Background & Motivation

Background: Monocular 3D human motion capture is a significant challenge in computer vision. While traditional 3D pose estimation methods (e.g., PoseFormer, HMR2.0) achieve high precision in distance metrics, they often ignore temporal consistency across frames, resulting in jitter and unnatural artifacts. Recent kinematic methods enforce temporal consistency by introducing physical models (velocity, acceleration).
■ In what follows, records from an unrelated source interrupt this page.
First-principles data

* ScRu2NbTe2 [P-4m2]: r2SCAN, of the electrons alone, at long wavelengths index of refraction (n) 4.098, birefringence δ 0.128
* Na3TbCl6 (sodium terbium chloride) [R3]: r2SCAN, of the electrons alone, at long wavelengths index of refraction (n) 1.600, birefringence δ 0.001
* Th2CN4 [Cmce]: r2SCAN, of the electrons alone, at long wavelengths index of refraction (n) 2.450, birefringence δ 0.317
* Cs3GaF6 (cesium gallium fluoride) [I4/m]: r2SCAN, of the electrons alone, at long wavelengths index of refraction (n) 1.497, birefringence δ 0.007
* Lu2Zr3O9 [P1]: r2SCAN, of the electrons alone, at long wavelengths index of refraction (n) 2.132, birefringence δ 0.037
* Al2ZnO4 spinel: r2SCAN, of the electrons alone, at long wavelengths index of refraction (n) 1.795, birefringence δ 0.000; vs experimental value: refractive index = 1.79 (spinel, at 589 nm, mineral gahnite)
* Li2O2 (lithium oxide) [Pmmn]: r2SCAN, of the electrons alone, at long wavelengths index of refraction (n) 1.656, birefringence δ 0.312
* TaLi2SbO6 [P-1]: r2SCAN, of the electrons alone, at long wavelengths index of refraction (n) 1.879, birefringence δ 0.311
* LuAc2AlO6 (lutetium actinium aluminum oxide) [Fm-3m]: r2SCAN, of the electrons alone, at long wavelengths index of refraction (n) 2.100, birefringence δ 0.000
* Tl2HfF6 (thallium hafnium fluoride) [F-43m]: r2SCAN, of the electrons alone, at long wavelengths index of refraction (n) 1.552, birefringence δ 0.000
* NdTaO4 (neodymium tantalum oxide) [Cmc21]: r2SCAN, of the electrons alone, at long wavelengths index of refraction (n) 2.152, birefringence δ 0.062
* ScZn2SbO6 [R3]: r2SCAN, of the electrons alone, at long wavelengths index of refraction (n) 2.056, birefringence δ 0.033
* NaTl2GaF6 (sodium thallium gallium fluoride) [Fm-3m]: r2SCAN, of the electrons alone, at long wavelengths index of refraction (n) 1.700, birefringence δ 0.000
* ZnScAlO4 [R3m]: r2SCAN, of the electrons alone, at long wavelengths index of refraction (n) 1.938, birefringence δ 0.056
* Sm3AuSnS7 (samarium gold tin sulfide) [P63]: r2SCAN, of the electrons alone, at long wavelengths index of refraction (n) 2.728, birefringence δ 0.045
* MgCa4Si2N6 [C2/m]: r2SCAN, of the electrons alone, at long wavelengths index of refraction (n) 2.166, birefringence δ 0.031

Limitations of Prior Work: Existing kinematic methods (e.g., SimPoE, HuMoR, DnD) generally adopt Euler angles to represent joint rotations. Despite being intuitive, Euler angles suffer from two fundamental issues: (1) singularities (Gimbal Lock) and (2) discontinuities (jumps at \(0\) and \(2\pi\)). These issues lead to incorrect reverse rotations near angular boundaries, causing highly unstable motion reconstruction—especially in online scenarios where back-propagation optimization is unavailable.
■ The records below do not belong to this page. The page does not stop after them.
ZnGe2Se3 in R3m by r²SCAN+rVV10 => theoretical E_gap 1.08 eV
lutetium gallium zirconium fluoride Lu₃GaZr₂F₂₀ in P1 by hybrid DFT (HSE06) => theoretical E_gap 8.44 eV
double perovskite Cs2AgInF6 in Fm-3m by hybrid DFT (HSE06) => theoretical E_gap 4.09 eV
Na₃HO in R3c by hybrid DFT (HSE06) => theoretical E_gap 3.90 eV
nickel rhodium hydride NiRhH₂ in C2/m by DFT (PBEsol) => theoretical E_gap 0.00 eV
beryllium aluminum telluride Be₂Al₂Te₅ in Imm2 by DD-r²SCANH with spin-orbit coupling => theoretical E_gap 1.75 eV
ScTeCl in C2/m by hybrid DFT (HSE06) => theoretical E_gap 1.30 eV
TlAsTe₂ in Cc by hybrid DFT (HSE06) => theoretical E_gap 1.31 eV; vs experimental value: TlAsTe2 (amorphous): optical gap = 0.62 eV (300 K)
tantalum niobium oxide TaNb₂O₃ in P6̄2m by DFT (r2SCAN) => theoretical E_gap 0.00 eV
Na2SnO2 in P21/c by hybrid DFT (HSE06) => theoretical E_gap 2.76 eV
BeSnF4 in P21/m by DFT (r2SCAN) => theoretical E_gap 4.92 eV
lithium magnesium chloride Li₂MgCl₄ in R3̄ by DFT (r2SCAN) => theoretical E_gap 6.11 eV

Key Challenge: Quaternions naturally avoid discontinuities and can represent all 3D rotations, but their derivatives cannot be simply approximated by finite differences due to rotation constraints, necessitating specialized operations based on the Hamilton product. Furthermore, existing PD controllers exhibit insufficient response speed during rapid motion changes.

Goal: (1) Replace Euler angles with quaternions for joint rotation representation; (2) Strictly solve QDE under the quaternion unit sphere \(\mathcal{S}^3\) constraint; (3) Design an adaptive acceleration enhancement mechanism to handle rapid motion changes.

Key Insight: Quaternions are widely used for attitude control in aerospace and robotics but lack systematic research in the field of human kinematics. This work introduces quaternion differential equations and constrained integration methods from aerospace into human motion capture.

Core Idea: The approach utilizes quaternions and Hamilton products to accurately solve rotation differential equations (avoiding Euler angle discontinuities) and adaptively enhances PD control signals using second-order reference pose differences (improving tracking for fast movements).

Method

Overall Architecture

QuaMo addresses the instability and discontinuity inherent in Euler angle representations for online 3D human motion capture. It models human pose as a state-space model, where states consist of the quaternion pose \(q\) and angular velocity \(\omega\) for each joint. For each incoming frame, a ControlNet predicts control gains online based on the current state \((q_t, \omega_t)\) and reference pose \(\hat{q}_t\). Two parallel flows then proceed: the Angular Velocity Flow calculates angular acceleration \(\dot{\omega}_t\) using a meta-PD controller with second-order acceleration enhancement and bias terms, followed by Euler integration to obtain \(\omega_{t+\Delta t}\); the Quaternion Pose Flow uses this new angular velocity to obtain the next frame's pose \(q_{t+\Delta t}\) via precise integration of the QDE on the unit sphere \(\mathcal{S}^3\) using Hamilton products. For the initial frame without history, an InitNet estimates the initial state. The predicted poses are eventually processed through the SMPL skinning model to generate human meshes and 3D keypoints.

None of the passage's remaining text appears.